Dc motor conttant speed

Hello
I have to drive the DC motor at a constant speed for a clock project. Example 1 rpm or 5 rpm. With motor gearbox. I will also use the encoder for this project. Can you help me with the circuit and code? Thank you from now.

You will need a source of precision time if you want your clock to be precise. A DS3231 RTC module might be a good choice.

You mention "the encoder" without specifying what encoder you are using. Since you clock only moves in one direction you only need an interruptor (slotted disk) and not a quadrature (bidirectional) shaft encoder.

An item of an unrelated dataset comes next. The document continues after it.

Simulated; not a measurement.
{"formula": "C16H16N4OS", "space_group": "P-1", "property": "Bader charges", "method": {"name": "r²SCAN+rVV10, with Bader's analysis of the density", "program": "our DFT code", "known_error": "In our tests on over 100 crystals, our DFT code's and VASP's mean charges of an element differed by 0.01 e in the median, and by about 0.3 e at most, in perchlorates, where our DFT code's match a calculation with all the electrons."}, "notes": ["Sites are numbered by element in the order of the structure's list, and are given only where an element's atoms differ by 0.05 e or more.", "A Bader charge is not an oxidation state: in a salt it's usually smaller, and in an alloy it also counts how the atoms share the space.", "Our own script averages the atoms' charges, and gives any maximum of the density on a bond between two like atoms of a non-metal or metalloid to those atoms.", "The remaining notes are on the crystal's structure and ground state.", "In a crystal of molecules, the gap in r²SCAN+rVV10 was typically 35 to 45% narrower than by G₀W₀ in our tests."], "structure": {"cell": {"a": 6.243, "b": 9.764, "c": 13.041, "alpha": 107.53, "beta": 98.83, "gamma": 94.96}, "sites": [["C", "2i", 0.0054, 0.1524, 0.1554], ["C", "2i", 0.0698, 0.0486, 0.7354], ["C", "2i", 0.1018, 0.8575, 0.4162], ["C", "2i", 0.1018, 0.9464, 0.2076], ["C", "2i", 0.1007, 0.1527, 0.672], ["C", "2i", 0.1413, 0.0455, 0.1527], ["C", "2i", 0.1699, 0.8434, 0.789], ["C", "2i", 0.1856, 0.7166, 0.3704], ["C", "2i", 0.2067, 0.9428, 0.7349], ["C", "2i", 0.2162, 0.2631, 0.0563], ["C", "2i", 0.2183, 0.378, 0.4936], ["C", "2i", 0.2803, 0.3805, 0.8275], ["C", "2i", 0.3288, 0.474, 0.5937], ["C", "2i", 0.3121, 0.2572, 0.444], ["C", "2i", 0.3911, 0.6795, 0.4158], ["C", "2i", 0.4724, 0.5544, 0.3602], ["H", "2i", 0.0601, 0.8652, 0.496], ["H", "2i", 0.0624, 0.3952, 0.4535], ["H", "2i", 0.1143, 0.5555, 0.8625], ["H", "2i", 0.2101, 0.8649, 0.206], ["H", "2i", 0.2066, 0.1667, -0.0145], ["H", "2i", 0.225, 0.9503, 0.4285], ["H", "2i", 0.2122, 0.3587, 0.0301], ["H", "2i", 0.25, 0.1389, 0.6383], ["H", "2i", 0.2757, 0.7611, 0.79], ["H", "2i", 0.2766, 0.0385, 0.1093], ["H", "2i", 0.2608, 0.5693, 0.6353], ["H", "2i", 0.2305, 0.1811, 0.3655], ["H", "2i", 0.3423, 0.9378, 0.6913], ["H", "2i", 0.3552, 0.5687, 0.9548], ["H", "2i", 0.3684, 0.2759, 0.1146], ["H", "2i", 0.3796, 0.4841, 0.2821], ["O", "2i", 0.0309, 0.2565, 0.1074], ["N", "2i", 0.0583, 0.6283, 0.2841], ["N", "2i", 0.1169, 0.3062, 0.7422], ["N", "2i", 0.2552, 0.5165, 0.8811], ["N", "2i", 0.4975, 0.7732, 0.5123], ["S", "2i", 0.5028, 0.3045, 0.8591]], "relaxed_in": "r²SCAN+rVV10", "starting_structure": "a measured one from the Crystallography Open Database"}, "values": {"mean_charges_e": {"C": 0.23, "H": 0.12, "O": -1.17, "N": -1.05, "S": -0.06}, "charges_of_unlike_sites_e": {"C1": 0.51, "C2": -0.01, "C3": -0.01, "C4": -0.05, "C5": 0.33, "C6": -0.04, "C7": -0.03, "C8": 0.65, "C9": -0.03, "C10": 0.44, "C11": -0.04, "C12": 0.81, "C13": -0.02, "C14": 0.55, "C15": 0.57, "C16": -0.01, "H1": 0.06, "H2": 0.05, "H3": 0.49, "H4": 0.08, "H5": 0.06, "H6": 0.07, "H7": 0.06, "H8": 0.07, "H9": 0.05, "H10": 0.06, "H11": 0.06, "H12": 0.08, "H13": 0.08, "H14": 0.47, "H15": 0.02, "H16": 0.09, "N1": -0.78, "N2": -0.85, "N3": -1.31, "N4": -1.28}, "mean_basin_volumes_Å3": {"C": 9.6, "H": 6.2, "O": 14.5, "N": 14.7, "S": 31.4}}, "ground_state": {"method": "r²SCAN+rVV10", "program": "our DFT code", "energy_above_hull_meV_per_atom": 226, "magnetic_order": "none"}, "notes_on_the_results": {"notes": ["The basins leave out 4% of the cell, where the density is under 0.001 electrons per bohr³.", "The remaining notes are on the crystal's structure and ground state.", "Its volume ends 6% smaller than in the measured structure from which it began. The calculation leaves out thermal and zero-point expansion."]}, "run_times": {"this_property": ["Our DFT code, r²SCAN+rVV10 single point with Bader charges (76 atoms, 72 k-points): 1.8 min on 16 vCPUs (Intel Xeon)."]}}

I would measure the amount of motion and periodically (every minute?) and adjust the PWM output driving the DC motor. For extra precision you could use Timer1 to generate 16-bit PWM.

johnwasser:
You will need a source of precision time if you want your clock to be precise. A DS3231 RTC module might be a good choice.

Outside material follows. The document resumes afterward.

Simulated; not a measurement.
{"formula": "Sr2YIrO6", "space_group": "P2_1/c", "property": "electric field gradients and quadrupole couplings", "method": {"name": "r²SCAN", "program": "our DFT code", "known_error": "In our tests on 74 crystals, none a known magnet or with a U, 83 quadrupole couplings lay typically 10% from the measured ones, but small ones can be far off, and in four salts with nearly degenerate d orbitals Fe's Mössbauer splittings were mostly 1.6 to 3 times too large."}, "notes": ["The gradients are for atoms at rest. Vzz is the tensor's principal value of largest size. A coupling is the size of eQVzz/h, for the isotope's tabulated quadrupole moment Q (Stone, IAEA, INDC(NDS)-0833, 2021). A site's number counts its element's sites in the structure's order. The gradients are calculated with harder PAW data than usual, which can change the gradients at elements other than Ir by about a tenth.", "Spin–orbit coupling is left out, which can move the gradients at and beside Ir. In our tests it moved some heavy elements' by next to nothing, and Bi's in Bi₂Se₃ by over half.", "The gradient at Ir is less sure than the known error says. In our repeats of gradients over 0.3 × 10²¹ V/m² that passed our other checks, our DFT code's and VASP's sizes differed by over a quarter at 17 of 48 sites of Ni and 12 of 44 of Ir, against 4% of all others.", "The gradients are those of the magnetic state, whose order, uneven filling of the orbitals or slight distortion can give a site a gradient or an asymmetry that the structure's symmetry forbids. Where it makes a site's atoms differ, the largest is given. An NQR line leaves out the hyperfine field of that order, which would split it.", "The remaining notes are on the crystal's structure and ground state.", "Without a U, r²SCAN can turn an insulating oxide or halide with moments into a metal.", "The magnetic orders were compared without spin–orbit coupling, which is strong on Ir, and can change which is lowest.", "r²SCAN can give a metal moments that are too large, or that the real one lacks, and can choose the wrong order."], "caution": "Some of these results are doubtful; see the notes after them.", "structure": {"cell": {"a": 5.783, "b": 5.803, "c": 9.982, "beta": 124.95}, "sites": [["Sr", "4e", 0.2588, 0.0331, 0.7515], ["Y", "2a", 0, 0, 0], ["Ir", "2d", 0.5, 0, 0.5], ["O", "4e", 0.1959, 0.0145, 0.2657], ["O", "4e", 0.2674, 0.701, 0.0359], ["O", "4e", 0.3391, 0.2294, 0.0379]], "relaxed_in": "r²SCAN", "starting_structure": "a calculated one from the Materials Project"}, "values": {"sites": {"Sr": {"Vzz_1e21_V_per_m2": -4.16, "asymmetry": 0.59, "isotope": "87Sr", "quadrupole_coupling_size_MHz": 30.7, "highest_NQR_line_MHz": 4.97}, "Y": {"Vzz_1e21_V_per_m2": 0.8, "asymmetry": 0.77}, "O1": {"Vzz_1e21_V_per_m2": 7.04, "asymmetry": 0.09, "isotope": "17O", "quadrupole_coupling_size_MHz": 4.36, "highest_NQR_line_MHz": 1.31}, "O2": {"Vzz_1e21_V_per_m2": 6.87, "asymmetry": 0.19, "isotope": "17O", "quadrupole_coupling_size_MHz": 4.25, "highest_NQR_line_MHz": 1.27}, "O3": {"Vzz_1e21_V_per_m2": 7.08, "asymmetry": 0.16, "isotope": "17O", "quadrupole_coupling_size_MHz": 4.38, "highest_NQR_line_MHz": 1.31}}}, "ground_state": {"method": "r²SCAN", "program": "our DFT code", "energy_above_hull_meV_per_atom": 0, "magnetic_order": "ferromagnetic"}, "notes_on_the_results": {"notes": ["By Löwdin's projections, Ir's d orbitals hold 6.74 electrons, and dxy + dx²−y² − (dxz + dyz)/2 − dz² is −0.11, with z along the axis of Vzz. These counts move charge from anions to cations, so they compare only between sites with like neighbours, and to about 0.03 electron. A positive imbalance makes Vzz more positive, but uneven p orbitals, which aren't counted, often outweigh it.", "At Sr, Y, O1, O2 and O3, a coarser mesh of k-points may change the gradient by up to a quarter, or by 0.04 × 10²¹ V/m² where it is small.", "Where the asymmetry is near 1, Vzz's sign and axis say little.", "The remaining notes are on the crystal's structure and ground state.", "The gap depends on the magnetic order: on the k-points of the final runs in r²SCAN, an order with opposed spins at +11.5 meV per Ir has a gap of about 0.3 eV, where the given order has none.", "Spin–orbit coupling takes the ground state's density of states at the Fermi level from 0.32 to 0.23 per eV per atom.", "By the formula's charges, its Ir has four 5d electrons, and in an octahedron spin–orbit coupling usually leaves such an ion with no moment (J = 0). So the real crystal may well have no moments on Ir, and no order of them. In our tests K₂OsBr₆ and Ba₂YIrO₆ kept their moments even with the coupling, though both are really non-magnetic (Warzanowski et al., doi:10.1103/PhysRevB.108.125120, 2023; and Hammerath et al., arXiv:1707.06027, 2017)."]}, "run_times": {"this_property": ["Our DFT code, r²SCAN single point with electric field gradients, 2 runs (20 atoms, spin-polarised, 800 eV cutoff): 3.1 min (350 k-points) and 6.3 min (672 k-points) on 16 vCPUs (AMD EPYC).", "Our DFT code, r²SCAN single point (20 atoms, 576 k-points, spin-polarised): 1.7 min on 16 vCPUs (AMD EPYC).", "Together these used 3.0 vCPU-hours."]}}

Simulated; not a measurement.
{"formula": "Ca3Fe2Si3O12", "space_group": "Ia-3d", "property": "relaxed structure and ground state", "method": {"name": "revPBE+D3", "program": "dft", "in_general": "The crystal is relaxed with density functional theory in a plane-wave PAW code, using revPBE+D3, with spin. That is revPBE, a GGA functional, with the D3(BJ) correction for dispersion forces. DFT starts from a learned potential's guess (PET-MAD or PET-OMat) where that lies near the starting structure, and from the starting structure too where the guess goes far. A few collinear magnetic orders are tried wherever a moment survives, and the relaxation keeps the starting symmetry unless such an order lowers it. All this is at 0 K, for perfectly ordered crystals, without zero-point energy, spin–orbit coupling or a Hubbard U."}, "values": {"volume_Å3_per_atom": 11.1, "density_g_per_cm3": 3.8, "formation_energy_eV_per_atom": -2.562, "band_gap_eV": 1.05, "least_direct_gap_eV": 1.07, "magnetic_order": "antiferromagnetic", "net_spin_moment_μB_per_formula_unit": 0.0, "largest_atomic_spin_moment_μB": 3.85}, "structure": {"cell": {"a": 12.11}, "sites": [["Ca", "24c", 0.125, 0, 0.25], ["Fe", "16a", 0, 0, 0], ["Si", "24d", 0.375, 0, 0.25], ["O", "96h", 0.0393, 0.0501, 0.6558]], "relaxed_in": "revPBE+D3", "starting_structure": "a measured one from the Crystallography Open Database", "before_relaxation": {"space_group": "Ia-3d", "cell": {"a": 12.064}, "sites": [["Ca", "24c", 0.125, 0, 0.25], ["Fe", "16a", 0, 0, 0], ["Si", "24d", 0.375, 0, 0.25], ["O", "96h", 0.0393, 0.0486, 0.6554]]}}, "measured": ["Measured at an unlisted temperature: a = 12.064 Å (Pilati et al., Acta Crystallographica B, 1996; COD 2101484). The relaxed volume is 1.1% larger. In the measured cell, the relaxed fractional coordinates put every atom within 0.02 Å of its measured place."], "notes_on_the_results": {"notes": ["Relaxed Ca₃Fe₂Si₃O₁₂: space group Ia-3d, 80 atoms in the primitive cell, 11.10 Å³ per atom, 3.80 g/cm³", "Neighbours: Ca has 8 O (4 at 2.37 and 4 at 2.49 Å). Fe has 6 O at 2.04 Å [FeO₆ octahedron]. Si has 4 O at 1.66 Å [SiO₄ tetrahedron, angles 102 to 113°]. O has 1 Si at 1.66 Å, 1 Fe at 2.04 Å (Si–O–Fe 132°) and 2 Ca at 2.37 and 2.49 Å. The shortest Ca–Si distance is 3.03 Å, Ca–Fe 3.38 Å, Fe–Si 3.38 Å, Ca–Ca 3.71 Å and Si–Si 3.71 Å.", "Formation energy: −2.562 eV per atom, from fcc Ca (space group Fm-3m), ferromagnetic bcc Fe (space group Im-3m), Si (space group Fd-3m) and O₂ molecules.", "Magnetism: antiferromagnetic, with no net moment. Spins are opposed in half of the Fe–Fe pairs at 5.24 Å and in all at 6.05 Å. The spins form (111) layers 1.7 Å apart, two up and two down. The moments within atomic spheres, whose radii are about 0.4 of each atom's shortest bond and so grow with it, are Fe ±3.85, O ±0.09 μB.", "This is the lowest state found from 16 collinear starts. On the structure relaxed from parallel spins, rougher runs with fewer k-points give the states these energies in meV per Fe, by the share of Fe–Fe pairs that are opposed: this order (half at 5.24 Å and all at 6.05 Å), −25; half at 5.24 Å and 2/3 at 6.05 Å, −20; 5/8 at 5.24 Å and half at 6.05 Å, −20; all at 5.24 Å and none at 6.05 Å, −19.4; parallel, 0. With the full k-points, and relaxed only where that promised a gain, this state lies 25 meV per Fe below parallel spins. This order promised next to none, so its structure is the one to which the parallel start relaxed. The list leaves out further states, from −18.9 up.", "Band gap (revPBE+D3): 1.05 eV, indirect. The least direct gap is 1.07 eV. That is in the zone of the magnetic cell, which is twice as large as the crystal's primitive cell and folds its bands."]}, "run_times": {"this_calculation": ["The learned potential PET-OMat, first guess at the structure, which DFT may not use (80 atoms): 8 s on 4 vCPUs (Intel Xeon).", "revPBE+D3 single point, 21 runs (spin-polarised): from 14 s (80 atoms, 3×3×3 k-mesh) to 2.6 min (160 atoms, 32 k-points) on 16 vCPUs, summing to 14 min.", "revPBE+D3 single point (80 atoms, 3×3×3 k-mesh, light settings): 19 s on 4 vCPUs (AMD EPYC).", "revPBE+D3 relaxation (80 atoms, 3×3×3 k-mesh, spin-polarised, 6 steps): 20 s on 16 vCPUs (AMD EPYC).", "revPBE+D3 single point with band energies, 2 runs (160 atoms, 32 k-points, spin-polarised): 2.5 min (bands at 4 k-points) and 3.5 min (bands at 6 k-points) on 16 vCPUs (AMD EPYC).", "s-dftd3, D3 dispersion energies at several volumes (80 atoms): 1 s on 4 vCPUs (AMD EPYC).", "Together these used 5.5 vCPU-hours."]}}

You mention "the encoder" without specifying what encoder you are using. Since you clock only moves in one direction you only need an interruptor (slotted disk) and not a quadrature (bidirectional) shaft encoder.

I would measure the amount of motion and periodically (every minute?) and adjust the PWM output driving the DC motor. For extra precision you could use Timer1 to generate 16-bit PWM.

Thank you for your reply.

I wanted to get the clock on this clock.

A small stepper motor may be a good solution here. No need for encoder and feedback loop.

wvmarle:
A small stepper motor may be a good solution here. No need for encoder and feedback loop.

Thank you for the answer. The stepper motor is too vibrating. I think of other options.

You can get small car instrument steppers , inc one that is a double with co axial spindles - could be a good option and easier

You might consider a geared-down AC synchronous motor. They are synchronized to the AC line frequency (50 or 60 Hz depending on where you live) and they are very accurate. The power line frequency in most countries is super-accurate and they "correct it", so if the power line frequency is a little fast for a short period of time, they'll slow it down to correct electric clocks. Clocks that run from the AC line frequency are usually perfect for years... until there is no power outage.

hammy:
You can get small car instrument steppers , inc one that is a double with co axial spindles - could be a good option and easier

Thank you for your answer.I'll think.

DVDdoug:
You might consider a geared-down AC synchronous motor. They are synchronized to the AC line frequency (50 or 60 Hz depending on where you live) and they are very accurate. The power line frequency in most countries is super-accurate and they "correct it", so if the power line frequency is a little fast for a short period of time, they'll slow it down to correct electric clocks. Clocks that run from the AC line frequency are usually perfect for years... until there is no power outage.

Very logical idea. But very difficult to find ac motors in Turkey.

sinan:
Very logical idea. But very difficult to find ac motors in Turkey.

No one has electric clocks in Turkey?

Paul

Paul_KD7HB:
No one has electric clocks in Turkey?

When was the last time you saw an AC-powered electro-mechanical clock for sale? The AC clocks I see for sale are all digital and the electro-mechanical clocks I see for sale are all battery powered quartz movements. Of course your area may differ from mine (Eastern Massachusetts, USA).

I always look to thrift stores and garage sales for stuff for my projects!